For the first couple of tracks we thought Busted were trying to reinvent themselves as a British Blink 182 — the opener has echoes of songs such as Blink’s I Miss You, and Busted sing over the riff in the same way as Blink. But this cutting edge doesn’t last long and it soon calms down to more easy going pop-punk; perhaps harder than Busted of old but still recognisable.
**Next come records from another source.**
ordered AlSb0.5As0.5 (I-42d), (110) facet by r2SCAN+rVV10 => ionization energy 5.35 eV
Rb2Te3 (Pnma), (011) surface by r2SCAN+rVV10 => ionization energy 3.73 eV
MgZn2Te3 (Imm2), (010) facet by r2SCAN meta-GGA => ionization energy 5.77 eV
MgZn2Se3 (Cmc21), (100) surface by r2SCAN meta-GGA => ionization energy 6.40 eV
Ba3Ge2B6O16 (P-1), (011) facet by r2SCAN meta-GGA => ionization energy 6.46 eV
NaNdBr4 (P-1), (11-1) facet by r2SCAN meta-GGA (remark: 4f levels left out) => ionization energy 7.35 eV
BaMg2F6 (P4/mmm), (101) surface by r2SCAN meta-GGA => ionization energy 8.62 eV
ZnInGeAs3 (Cm), (010) surface by r2SCAN meta-GGA => ionization energy 5.10 eV
Sr2Ga2TaSbO10 (P-1), (110) facet by r2SCAN meta-GGA => ionization energy 5.95 eV
Ga2TeS2 (I4_1md), (110) facet by r2SCAN meta-GGA => ionization energy 5.73 eV
Dy2O2(SO4) (C2/c), (310) facet by r2SCAN meta-GGA (remark: 4f levels left out) => ionization energy 6.97 eV
ordered Mg0.4Cd0.2Zn0.4Se (Imm2), (010) facet by r2SCAN+rVV10 => ionization energy 6.40 eV
LiGaS2 (Pna2_1), (010) facet by r2SCAN meta-GGA => ionization energy 6.61 eV
Sc2O2S (P-3m1), (01-11) facet by r2SCAN meta-GGA => ionization energy 5.51 eV
AgCu2PS4 (I-42m), (001) surface by r2SCAN meta-GGA => ionization energy 5.20 eV
Na2UO4 (Pbam), (010) surface by r2SCAN meta-GGA => ionization energy 5.27 eV
Bi4Al2S9 (P-3c1), (0001) facet by r2SCAN+rVV10 => ionization energy 4.74 eV
CdGeO3 (C2/c), (010) facet by r2SCAN meta-GGA => ionization energy 7.10 eV
PbLa2Te4 (I-42d), (100) facet by r2SCAN meta-GGA => ionization energy 4.90 eV
SnSb2Te4 (R-3m), (0001) facet by r2SCAN meta-GGA => ionization energy 5.08 eV
RbCd4P3 (R-3m), (10-14) surface by r2SCAN meta-GGA => ionization energy 3.72 eV
wollastonite (CaSiO3) (P-1), (001) facet by r2SCAN meta-GGA => ionization energy 6.09 eV
Cs3IO5 (P4/nmm), (101) facet by r2SCAN meta-GGA => ionization energy 3.41 eV
NbCl4 (C2/m), (001) facet by r2SCAN+rVV10 => ionization energy 6.80 eV
ZnSiAsP (Cc), (010) facet by r2SCAN+rVV10 => ionization energy 5.59 eV
Y3CoO6 (R-3), (21-31) surface, no spin by r2SCAN meta-GGA => ionization energy 4.68 eV
TlGaTe2 (I4/mcm), (110) facet by r2SCAN meta-GGA => ionization energy 4.60 eV
Ca4OF6 (P4_2/nmc), (201) facet by r2SCAN meta-GGA => ionization energy 5.22 eV
YPS (Pnma), (001) facet by r2SCAN meta-GGA => ionization energy 5.69 eV
YMoF6 (R-3), (01-12) facet by r2SCAN meta-GGA => ionization energy 5.51 eV
SrCaMgP2 (Cmc2_1), (130) facet by r2SCAN+rVV10 => ionization energy 3.29 eV
NdScO3 (Pnma), (121) facet by r2SCAN meta-GGA (remark: 4f levels left out) => ionization energy 6.20 eV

It’s more New Found Glory than any premier league acts.
The lyrics clearly define the age of the band and the fans they’ve grown up with: memories that could apply to Busted themselves or anyone else, school reunions, staying true to your friends and so on, all the things you think about as you grow older.
The title is from a line about being halfway between youth and obscurity (though they said in an interview that it’s a Year 3000 reference, being halfway to the seventh album — the Review Corner suspects “cos we’re halfway through our three score and ten and old age and inability to perform awaits” will go down less well in interviews).
Gil Norton produces: he’s worked with Pixies, Echo and the Bunnymen and Foo Fighters, particularly the latter’s The Colour and the Shape, but also Echoes, Silence, Patience and Grace so it’s possible he’s added the rockier sound.
It’s all done well and there’s plenty for fans to enjoy, and nothing that children can’t hear if it’s played in the car. Drummer Cobus Potgieter does a particularly fine job, and on a couple of tracks Norton brings the drums to the fore.